There are also many important thinkers who may not immediately come to mind in terms of ca. ‘politically’ revolutionary traditions, but who were nonetheless sharply critical of the linear and social-democratic trends in (non)’Marxist’ thought: one need only think of Raymond Williams, some aspects of the work of Ernst Bloch as regards historical interpretation, Timpanaro of course in terms of relations with materialist traditions and so forth. Pasolini’s early essays show very clearly he was aware of the importance of both Leopardi and the scientific status of philology. Indeed his interest and defense of science was rare among his contemporary Italian fellow artists, and closely tied to his understanding of history and critique of eschatological thinking (cf. “Fare nostro il rischio della scienza”).
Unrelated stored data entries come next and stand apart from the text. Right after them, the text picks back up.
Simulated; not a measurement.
{"formula": "KTlNbCl6", "space_group": "P-31c", "property": "relaxed structure and formation energy", "method": {"name": "r²SCAN+rVV10", "program": "our DFT code"}, "notes": ["A learned potential took the relaxation's first steps, and DFT finished it. No distortion of lower symmetry was looked for, except any that an order of spins or orbitals brings, so the crystal may be unstable against one.", "The values with spin–orbit coupling rest on a further run, with no atom moved and the spins started along c. All the others leave it out. In our tests on six compounds, our DFT code and VASP differed by 0.01 eV per atom on average in the coupling's effect on the formation energy.", "The hull is built from a list of measured and predicted phases of these elements, in the same method. Most of those were relaxed by a learned potential and then loosely by DFT, which in a few left the potential's cell as it was.", "In our tests the cohesive energies of 22 transition metals missed by 0.4 eV per atom on average, and a compound carries its elements' errors in proportion.", "Without spin–orbit coupling, which lowers free atoms of Tl, Pb, Bi and Po, the cohesive energy is too high.", "The formation energy is relative to bcc K, hcp Tl, bcc Nb and Cl₂ molecules.", "Our list of phases has no other structure of this formula, so none was compared.", "Without a U, the gap in r²SCAN+rVV10 of a compound with moments on an open d shell can be several times too narrow.", "r²SCAN+rVV10 can choose the wrong magnetic order, or give one to a crystal that really has none."], "caution": "Some of these results are doubtful; see the notes after them.", "values": {"formation_energy_eV_per_atom": -1.663, "energy_above_hull_meV_per_atom": 65, "cohesive_energy_eV_per_atom": 3.65, "band_gap_eV": 0.36, "gap_is_direct": false, "least_direct_gap_eV": 0.46, "density_g_per_cm3": 3.35, "volume_Å3_per_atom": 30.25, "magnetic_order": "ferromagnetic", "kind_of_order_is_decided_in_this_method": false, "net_moment_μB_per_formula_unit": 1.0, "formation_energy_with_spin_orbit_eV_per_atom": -1.642, "band_gap_with_spin_orbit_eV": 0.36, "dimensions_of_bonding": 3, "is_polar": false, "nearest_neighbours_Å": {"Nb–Cl": 2.42, "K–Cl": 3.11, "Tl–Cl": 3.15}, "neighbours": {"K": "6 Cl at 3.11 Å [KCl₆ octahedron, angles 79 to 101°]", "Tl": "6 Cl at 3.15 Å", "Nb": "6 Cl at 2.42 Å [NbCl₆ octahedron]", "Cl": "1 Nb at 2.42 Å, 1 K at 3.11 Å and 1 Tl at 3.15 Å"}, "lowest_mixture_of_other_formulas": [{"formula": "K2NbCl6", "space_group": "P4/mnc", "share_of_atoms": 0.5, "formation_energy_eV_per_atom": -1.969, "structure_is_from": "the Materials Project"}, {"formula": "Tl2NbCl6", "space_group": "I4/mmm", "share_of_atoms": 0.5, "formation_energy_eV_per_atom": -1.486, "structure_is_from": "Alexandria"}], "energy_above_that_mixture_meV_per_atom": 65}, "structure": {"cell": {"a": 7.503, "c": 11.17}, "sites": [["K", "2b", 0, 0, 0], ["Tl", "2c", "1/3", "2/3", 0.25], ["Nb", "2d", "2/3", "1/3", 0.25], ["Cl", "12i", 0.0719, 0.4006, 0.6246]], "relaxed_in": "r²SCAN+rVV10", "before_relaxation": {"source": "a calculated one from the Alexandria database", "space_group": "P-31c", "cell": {"a": 7.575, "c": 12.157}, "sites": [["K", "2b", 0, 0, 0], ["Tl", "2c", "1/3", "2/3", 0.25], ["Nb", "2d", "2/3", "1/3", 0.25], ["Cl", "12i", 0.0717, 0.4015, 0.6339]]}}, "notes_on_the_results": {"notes": ["Through its 6 Cl, Tl shares edges with 3 Nb. Through its 6 Cl, Nb shares edges with 3 Tl. That count leaves out K.", "The magnetic order is undecided, since the lowest states are too close to rank with confidence.", "The gap depends on the order: in r²SCAN+rVV10 and on the same k-points, another state, with opposed spins and no net moment, has a gap that is 0.09 eV wider.", "A distortion to a lower symmetry strains the crystal by up to 0.3% and shifts atoms by up to 0.06 Å, which is averaged out in the structure that is given. Before that averaging, Nb has 6 Cl (2 at 2.41, 2 at 2.42 and 2 at 2.44 Å).", "The band gap is indirect, from L to Γ. Both edges of the gap belong to the majority spin. The least direct gap within one spin lies at a point near k = (0.45, 0, 0.5). Here k is in the reciprocal axes of the conventional cell.", "Spin–orbit coupling changes the gap by at most a third, and on average narrows the direct gaps by under a third of the least one, so the bands are taken not to be inverted by it."], "on_the_method": {"known_error": "On compounds with a large volume per atom in our tests, it missed measured formation enthalpies by 0.06 eV per atom and volumes by 1.7% on average. Its competing phases and elements may have used any of our builds. Put on one zero, their energies agreed within 0.13 meV per atom in nine of ten, but about one magnetic run in fifty ended in another state."}}, "run_times": {"relaxation_and_ground_state": ["The learned potential PET-MAD, first guess at the structure, which DFT may not use (18 atoms): 16 s on 4 vCPUs (AMD EPYC).", "Our DFT code, r²SCAN+rVV10 single point, 2 runs (18 atoms, spin-polarised): 72 s (24 k-points, light settings) and 2.1 min (18 k-points) on 4 vCPUs (Intel Xeon).", "Our DFT code, r²SCAN+rVV10 single point, 6 runs (spin-polarised, light settings): from 16 s (18 atoms, 4×4×4 k-mesh) to 61 s (18 atoms, 48 k-points) on 16 vCPUs (Intel Xeon), summing to 3.2 min.", "Our DFT code, r²SCAN+rVV10 relaxation, 2 runs (18 atoms, spin-polarised): 2.2 min (245 k-points, 2 steps) and 3.2 min (81 k-points, 6 steps) on 16 vCPUs (Intel Xeon).", "Our DFT code, r²SCAN+rVV10 single point (18 atoms, 48 k-points, light settings): 17 s on 4 vCPUs (Intel Xeon).", "Our DFT code, r²SCAN+rVV10 single point, 15 runs (spin-polarised): from 6 s (18 atoms, 24 k-points, light settings) to 72 s (36 atoms, 32 k-points, light settings) on 16 vCPUs, summing to 6.6 min.", "Our DFT code, r²SCAN+rVV10 relaxation, 3 runs (spin-polarised): from 44 s (18 atoms, 45 k-points, 8 steps) to 2.2 min (36 atoms, 24 k-points, 7 steps) on 16 vCPUs (Intel Xeon), summing to 4.4 min.", "Our DFT code, r²SCAN+rVV10 single point with band energies, 4 runs (18 atoms, spin-polarised): from 15 s (24 k-points, bands at 14 k-points) to 49 s (75 k-points, bands at 110 k-points) on 16 vCPUs (Intel Xeon), summing to 2.4 min.", "Our DFT code, r²SCAN+rVV10+SOC single point with band energies, 2 runs (18 atoms, 24 k-points): 60 s (bands at 14 k-points) and 69 s (with a search for the band edges over many further k-points) on 16 vCPUs (Intel Xeon).", "Together these used 6.7 vCPU-hours."]}}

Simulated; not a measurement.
{"formula": "C23H14O", "space_group": "P-1", "property": "orbital make-up of the electronic states", "method": {"name": "r²SCAN+rVV10, with Löwdin's projections of the states", "program": "our DFT code", "known_error": "In our tests on 61 crystals, our DFT code and VASP agreed within 0.05 eV on a centre and 1 point on a share nine times in ten, but another choice of orbitals often changes a share by 10 to 60% of itself, and typically moves a centre by 0.1 eV, or by 0.3 for an early metal's d and 0.7 for a metal's p."}, "notes": ["Our DFT code projects the states on free atoms' orbitals, made orthogonal by Löwdin's method, and our own script averages over energy, so counts and shares are approximate.", "A shell's centre is the mean energy of the middle 80% of its filled states, over all its element's atoms, and its marks are the means around their 10% and 90% points. Its count includes its share of the bonds, so a formally empty shell has one too.", "Energies are from the valence-band top, and states are counted down to −12 eV. A shell may have gaps between its marks, so its centre is a mean and needn't be a level. Weight in a distant band can pull a mark far out, and the centre too.", "The shares of the highest filled and the lowest empty state are means over any states that are degenerate with them. Those within 0.3 eV can differ, since a flatter band nearby can outweigh that state.", "The rest of the states lies in shells that aren't named, such as most elements' outer s, or in no orbital, as between the atoms."], "caution": "Some of these results are doubtful; see the notes after them.", "structure": {"cell": {"a": 7.897, "b": 9.438, "c": 9.7, "alpha": 101.34, "beta": 95.61, "gamma": 92.74}, "sites": [["C", "2i", 0.0142, 0.4676, 0.1679], ["C", "2i", 0.0814, 0.8153, 0.9712], ["C", "2i", 0.0889, 0.2371, 0.0431], ["C", "2i", 0.1013, 0.2607, 0.4532], ["C", "2i", 0.1206, 0.0053, 0.3396], ["C", "2i", 0.137, 0.3789, 0.1126], ["C", "2i", 0.1428, 0.3737, 0.5676], ["C", "2i", 0.1571, 0.5833, 0.8474], ["C", "2i", 0.1613, 0.1241, 0.4559], ["C", "2i", 0.1824, 0.8737, 0.3417], ["C", "2i", 0.2036, 0.7256, 0.918], ["C", "2i", 0.2474, 0.357, 0.6874], ["C", "2i", 0.2669, 0.1036, 0.577], ["C", "2i", 0.2863, 0.8484, 0.4619], ["C", "2i", 0.2946, 0.4879, 0.8002], ["C", "2i", 0.3125, 0.2213, 0.6938], ["C", "2i", 0.3275, 0.965, 0.58], ["C", "2i", 0.3492, 0.7131, 0.4674], ["C", "2i", 0.4183, 0.1956, 0.8136], ["C", "2i", 0.4324, 0.9426, 0.7004], ["C", "2i", 0.4499, 0.6921, 0.5863], ["C", "2i", 0.4746, 0.062, 0.816], ["C", "2i", 0.4922, 0.8057, 0.7011], ["H", "2i", 0.0501, 0.5786, 0.2204], ["H", "2i", 0.0215, 0.2764, 0.3606], ["H", "2i", 0.0389, 0.0233, 0.2489], ["H", "2i", 0.119, 0.9256, 0.0258], ["H", "2i", 0.0983, 0.4799, 0.5647], ["H", "2i", 0.1538, 0.7859, 0.2505], ["H", "2i", 0.1839, 0.1679, -0.0019], ["H", "2i", 0.2689, 0.4208, 0.1222], ["H", "2i", 0.3366, 0.7635, 0.9294], ["H", "2i", 0.3199, 0.6247, 0.3764], ["H", "2i", 0.4554, 0.2853, 0.9017], ["H", "2i", 0.4266, 0.2115, 0.2075], ["H", "2i", 0.4432, 0.9561, 0.0936], ["H", "2i", 0.4977, 0.5872, 0.5901], ["O", "2i", 0.4425, 0.5194, 0.8528]], "relaxed_in": "r²SCAN+rVV10", "starting_structure": "a measured one from the Crystallography Open Database"}, "values": {"filled_shells": {"C 2p": {"electrons_per_atom": 2.8, "centre_eV": -5.13, "lower_mark_eV": -9.7, "upper_mark_eV": -1.5}, "H 1s": {"electrons_per_atom": 0.7, "centre_eV": -6.24, "lower_mark_eV": -10.2, "upper_mark_eV": -3.5}, "O 2p": {"electrons_per_atom": 4.6, "centre_eV": -3.83, "lower_mark_eV": -7.1, "upper_mark_eV": -1.1}}, "shares_within_0.3_eV_of_the_valence_band_top_percent": {"C 2p": 96, "O 2p": 3, "the rest": 1}, "shares_within_0.3_eV_of_the_conduction_band_bottom_percent": {"C 2p": 83, "O 2p": 14, "the rest": 3}, "shares_of_the_highest_filled_state_percent": {"C 2p": 96, "O 2p": 4, "the rest": 1}, "shares_of_the_lowest_empty_state_percent": {"C 2p": 82, "O 2p": 14, "the rest": 4}}, "ground_state": {"method": "r²SCAN+rVV10", "program": "our DFT code", "energy_above_hull_meV_per_atom": 164, "magnetic_order": "none"}, "notes_on_the_results": {"notes": ["What a shell has below the lowest energy that is counted, as in the 2s bands of N, O and F, is left out, so its count can be short. That limit may run through a band here, so the marks and centres of H 1s may depend on it.", "The remaining notes are on the crystal's structure and ground state.", "Its volume ends 7% smaller than in the measured structure from which it began. The calculation leaves out thermal and zero-point expansion.", "In our tests on crystals of molecules, so narrow a gap in r²SCAN+rVV10 was typically 25 to 40% narrower than HSE06's, which may itself be too narrow."]}, "run_times": {"this_property": ["Our DFT code, r²SCAN+rVV10 single point with density of states (76 atoms, 36 k-points, 252-point k-mesh for the density of states): 2.1 min on 16 vCPUs (AMD EPYC)."]}}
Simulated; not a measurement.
{"formula": "Cd2SnSiP4", "space_group": "I-4", "property": "point defect", "of": {"defect": "Cd vacancy", "site": ["Cd", "2c", 0, 0.5, 0.25]}, "method": {"name": "HSE06 supercell at one k-point, with the atoms held where r²SCAN left them after a search in PBEsol, and corrected for its size", "program": "VASP 6.6.1, with our DFT code for the band gap and the permittivities, and pydefect 0.10.1 for the correction", "known_error": "This sort of defect wasn't checked systematically, but donors' levels deeper than 0.1 eV were 0.3 eV from measured ones on average, and anion vacancies' 0.5 eV; it binds localised holes less deeply than our study in r²SCAN, by up to 2 eV in the widest gaps."}, "notes": ["At a charge of 0 or above, the vacancy's holes can bond the anions around it in many ways. So further starting structures brought those anions together, or moved one towards the empty site. The most promising new structures, if any, were also relaxed in r²SCAN, and count where it finds them clearly lower. A still lower one isn't ruled out.", "The remaining notes are on the crystal's structure and ground state.", "The gap in r²SCAN is typically 20 to 30% too narrow, by our tests."], "caution": "Some of these results are doubtful; see the notes after them.", "values": {"host_band_gap_eV": 1.95, "stable_charges": null, "transition_levels": [{"charges": "+2/-1", "above_valence_band_eV": null, "below_conduction_band_eV": null}, {"charges": "-1/-2", "above_valence_band_eV": 0.68, "below_conduction_band_eV": 1.28}]}, "structure": {"cell": {"a": 5.81, "c": 11.054}, "sites": [["Cd", "2a", 0, 0, 0], ["Cd", "2c", 0, 0.5, 0.25], ["Sn", "2b", 0, 0, 0.5], ["Si", "2d", 0, 0.5, 0.75], ["P", "8g", 0.2231, 0.2709, 0.6338]], "relaxed_in": "r²SCAN", "starting_structure": "a calculated one, made by putting other elements into a structure from the Materials Project or the Crystallography Open Database and relaxing it with the learned potential PET-OMat"}, "ground_state": {"method": "r²SCAN", "program": "our DFT code", "energy_above_hull_meV_per_atom": 4, "magnetic_order": "none"}, "notes_on_the_results": {"notes": ["Charges from +4 to −2 were calculated, in a supercell of 48 atoms whose images lie 10.7 Å apart. There, at one mean-value k-point, away from Γ, VASP relaxed 26 defect structures with PBEsol, and then, with r²SCAN, the best at each charge that the defect held. A relaxation stops, often at its first step in the second functional, once it is predicted to gain under 4 meV more in the first or 8 meV in the second, and that gain is counted. One that runs out of steps may have up to 50 meV left. The size correction (after Kumagai and Oba) uses a static permittivity of 12.7 to 13.0 by axis. Of two sites it is on the one that is lowest at a charge of −2, by 0.09 eV in PBEsol. Its other charges were started only there, and on another site its levels may differ.", "VASP then ran HSE06 on five of the defect's structures and on the perfect cell, with the atoms held. Those are the states that were stable in r²SCAN or might become so, and the hybrid hasn't tested any other charge. The valence-band top is the perfect cell's highest level, moved by r²SCAN's step from its k-point to the true top, and the gap of 2.0 eV is HSE06's by our DFT code. These values leave out spin–orbit coupling, which hardly changes the ground state's gap.", "As the Fermi level rises through the gap, the defect's charge seems to go from +2 to −1, then −2. (+2/−1) isn't settled: at a charge of 0, a further hole may well be held like the one before it, but this method can't show by how much. Whatever that state's energy, the charges +1 and −1 cross 0.40 eV above the valence-band top and 1.55 eV below the conduction-band bottom, so the acceptor level is at least that deep. The charge of +2 may not be stable at all, since the state at a charge of 0 may lie lower. (−1/−2) lies 0.68 eV above the valence-band top and 1.28 eV below the conduction-band bottom.", "Counting from the valence-band top, the study from r²SCAN's energies, in the same gap, has (+2/−1) unsettled at 0.49 eV; (−1/−2) at 0.69 eV. That study's energy at a charge of −1 isn't plain r²SCAN's, whose self-interaction tends to spread a carrier. The trapped hole's energy is taken from its orbital, as calculated in the same structure without that carrier. Not all of that study's levels are settled.", "At a charge of −2, its 4 nearest P (at first 2.59 Å away) move about 0.2 Å inwards. At a charge of −1, with one unpaired electron and 53% of the atoms' spin on one P, its 4 nearest P (at first 2.59 Å away) move by up to 0.2 Å inwards. At a charge of +2, one P atom nearby moves 2.7 Å, into the empty site, and then has 3 P at 2.24 to 2.38 Å.", "With self-interaction taken out, the study in r²SCAN traps a hole 0.69 eV from the valence-band top, at a charge of −1. Methods can differ by half an eV or more on such a carrier, even on one structure.", "These further numbers aren't settled. By HSE06's own states, at +2, +1, −1 and −2, (+2/−1) lies 0.55 eV above the valence-band top.", "At a charge of +2 it has in effect become P on Cd's site beside a vacancy of P. No barrier to that change was calculated, so a plain vacancy may persist, with other levels. Only the nearest neighbours are listed, so longer bonds may be left out.", "The study in r²SCAN has these doubts, which the hybrid hasn't tested. With the Fermi level at the valence-band top, Sn on Cd's site and a distant vacancy of Sn together cost 1.7 eV less, so there this vacancy may turn into such a pair."]}, "run_times": {"this_property": ["Our DFT code, r²SCAN single point (8 atoms, 4×4×4 k-mesh): 9 s on 4 vCPUs (AMD EPYC).", "Our DFT code, HSE06 single point with band energies (8 atoms, 4×4×4 k-mesh, bands at 2 k-points): 47 s on 16 vCPUs (AMD EPYC).", "Our DFT code, r²SCAN single point with band energies (8 atoms, 5×5×5 k-mesh, bands at 4 k-points): 9 s on 4 vCPUs (AMD EPYC).", "Our DFT code, r²SCAN DFPT Γ-point phonons, permittivity and Born charges with their ground state (8 atoms, 75 k-points, 7×7×7 k-mesh for the density and further k-points of its own for the field's response): 45 s on 16 vCPUs (AMD EPYC).", "pydefect, finite-size charge corrections, 35 runs: 2 to 4 s each on 4 vCPUs (AMD EPYC), summing to 1.7 min.", "Its runs, timed or not, include those on the perfect crystal, and the semilocal search for the defect's structures."]}}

What PPP is actually targeting in his criticisms of “progress” is the ever more (neo)totalitarian aspects of consumerist monopoly capitalism/imperialism, and has nothing to do with the, partially, liberating aspects of scientific and technological advances that actually (!!) do benefit human beings, and do not enslave or disempower them. His criticism was of “sviluppo senza progresso.” In other words of something that claims to be “progress” (in propaganda, self-understanding, media conformism, neototalitarian brain-washing, etc.), but which in reality in terms of actual human advancement, of achieving the human potential Marx points towards in post-capitalist social formations, are actually forms of regression, cooptation, amputation, constraint, in other words ‘development’ with no actual progress. I have shown PPP’s defense of science and liberating forms of progress in several of my essays on Pasolini.

What is more PPP clearly believes in the accrual and stratification of historical meaning and significance (including forms of attribution of ‘value’, or not…), in a fashion which seems to have been very strongly influenced by philology (and even the editors have to admit to the obvious given their subject matter, namely the importance of Longhi in PPP’s education/formation: Longhi who was, essentially, especially in Pasolini’s understanding, a ‘philologist of painting’).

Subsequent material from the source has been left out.